- Required work:
A. According to the article on mortgage preapproval and prequalification, which body says that lenders do not use these two words in a standardized way?
B. What four things does the article on mortgage preapproval and prequalification say you'll generally need to get preapproved? List them all.
[[ Exercise text open ]]
Mortgage Preapproval vs Prequalification: How to Get Preapproved
Prequalification is a quick, self-reported estimate; preapproval is a documented, credit-checked letter — here's the difference and exactly what you need to get preapproved.

The short answer
Prequalification and preapproval are both letters from a lender that estimate how much you might be able to borrow — the difference is usually how much the lender has actually checked. A prequalification is typically a quick estimate based on numbers you report yourself, often with no documents and sometimes no hard credit pull. A preapproval is usually more thorough: the lender reviews your documentation (income, assets, debts) and pulls your credit, then issues a letter stating a specific amount you're conditionally approved to borrow. To get preapproved, you'll generally need government-issued ID, proof of income, proof of assets, and your written permission to check your credit.
One caution worth knowing up front: according to the Consumer Financial Protection Bureau (CFPB), lenders do not use these two words in a standardized way. There is no legal definition that forces "preapproval" to mean more than "prequalification." What matters is what the lender actually verified — so ask any lender what their specific letter is based on rather than trusting the label alone.
[[ Exercise text closed ]]
[[ Extracted information open ]]
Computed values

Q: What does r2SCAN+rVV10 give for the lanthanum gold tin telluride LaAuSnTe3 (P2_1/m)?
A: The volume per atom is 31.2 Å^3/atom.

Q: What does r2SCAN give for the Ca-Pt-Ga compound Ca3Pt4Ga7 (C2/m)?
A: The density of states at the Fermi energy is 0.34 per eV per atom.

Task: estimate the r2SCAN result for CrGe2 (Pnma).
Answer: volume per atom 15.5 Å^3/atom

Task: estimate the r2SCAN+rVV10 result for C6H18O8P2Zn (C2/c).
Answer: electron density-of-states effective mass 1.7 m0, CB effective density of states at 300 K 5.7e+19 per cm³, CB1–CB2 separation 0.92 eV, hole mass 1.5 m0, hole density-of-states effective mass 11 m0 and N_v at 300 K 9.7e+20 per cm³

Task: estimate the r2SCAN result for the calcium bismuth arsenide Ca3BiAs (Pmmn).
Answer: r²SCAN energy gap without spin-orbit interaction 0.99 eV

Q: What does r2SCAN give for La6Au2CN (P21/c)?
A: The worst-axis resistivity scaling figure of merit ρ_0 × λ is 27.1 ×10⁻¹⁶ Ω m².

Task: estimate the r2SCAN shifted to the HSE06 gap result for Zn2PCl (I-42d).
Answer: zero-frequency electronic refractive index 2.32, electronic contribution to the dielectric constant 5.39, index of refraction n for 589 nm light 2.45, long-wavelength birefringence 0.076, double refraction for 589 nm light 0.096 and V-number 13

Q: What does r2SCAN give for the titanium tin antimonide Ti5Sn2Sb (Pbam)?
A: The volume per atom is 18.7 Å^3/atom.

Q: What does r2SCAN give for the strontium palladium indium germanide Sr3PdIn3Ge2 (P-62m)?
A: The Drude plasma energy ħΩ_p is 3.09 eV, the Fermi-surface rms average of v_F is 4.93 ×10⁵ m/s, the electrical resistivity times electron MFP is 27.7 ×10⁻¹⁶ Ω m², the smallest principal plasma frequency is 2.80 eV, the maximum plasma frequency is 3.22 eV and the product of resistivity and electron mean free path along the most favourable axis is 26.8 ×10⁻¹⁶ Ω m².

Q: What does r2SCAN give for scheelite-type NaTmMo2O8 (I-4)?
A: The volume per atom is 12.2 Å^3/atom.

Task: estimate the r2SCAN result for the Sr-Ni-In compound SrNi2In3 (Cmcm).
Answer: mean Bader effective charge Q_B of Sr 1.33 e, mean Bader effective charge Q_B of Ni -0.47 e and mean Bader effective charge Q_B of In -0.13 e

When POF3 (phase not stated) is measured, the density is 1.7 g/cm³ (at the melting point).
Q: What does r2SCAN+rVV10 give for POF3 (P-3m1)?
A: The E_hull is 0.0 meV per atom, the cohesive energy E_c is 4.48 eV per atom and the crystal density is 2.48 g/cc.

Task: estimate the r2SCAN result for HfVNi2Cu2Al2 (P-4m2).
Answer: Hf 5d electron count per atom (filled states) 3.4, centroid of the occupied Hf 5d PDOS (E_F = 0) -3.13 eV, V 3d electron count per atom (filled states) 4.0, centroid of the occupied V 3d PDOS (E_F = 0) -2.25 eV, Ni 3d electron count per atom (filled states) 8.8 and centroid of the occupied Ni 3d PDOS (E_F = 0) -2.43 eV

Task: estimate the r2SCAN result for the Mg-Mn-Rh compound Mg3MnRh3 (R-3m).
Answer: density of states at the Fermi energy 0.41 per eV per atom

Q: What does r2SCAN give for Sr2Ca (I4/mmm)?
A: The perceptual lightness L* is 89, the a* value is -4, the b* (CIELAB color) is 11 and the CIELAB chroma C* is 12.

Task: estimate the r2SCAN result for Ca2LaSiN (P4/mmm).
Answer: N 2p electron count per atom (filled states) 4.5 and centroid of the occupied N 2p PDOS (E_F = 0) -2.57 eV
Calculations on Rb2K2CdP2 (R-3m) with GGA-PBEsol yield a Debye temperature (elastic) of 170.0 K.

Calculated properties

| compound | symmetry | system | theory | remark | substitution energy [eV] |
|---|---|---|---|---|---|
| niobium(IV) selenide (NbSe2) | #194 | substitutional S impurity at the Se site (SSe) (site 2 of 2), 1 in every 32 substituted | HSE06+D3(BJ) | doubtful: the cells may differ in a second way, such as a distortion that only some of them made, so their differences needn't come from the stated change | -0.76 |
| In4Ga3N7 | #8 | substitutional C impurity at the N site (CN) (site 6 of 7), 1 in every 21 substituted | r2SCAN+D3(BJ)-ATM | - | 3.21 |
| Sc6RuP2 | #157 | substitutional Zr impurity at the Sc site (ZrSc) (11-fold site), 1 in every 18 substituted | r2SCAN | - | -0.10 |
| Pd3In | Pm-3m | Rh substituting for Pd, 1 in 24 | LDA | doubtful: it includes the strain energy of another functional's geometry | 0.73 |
[[ Extracted information closed ]]
- Task results:
A. The Consumer Financial Protection Bureau (CFPB)

B.
- Government-issued ID
- Proof of income
- Proof of assets
- Your written permission to check your credit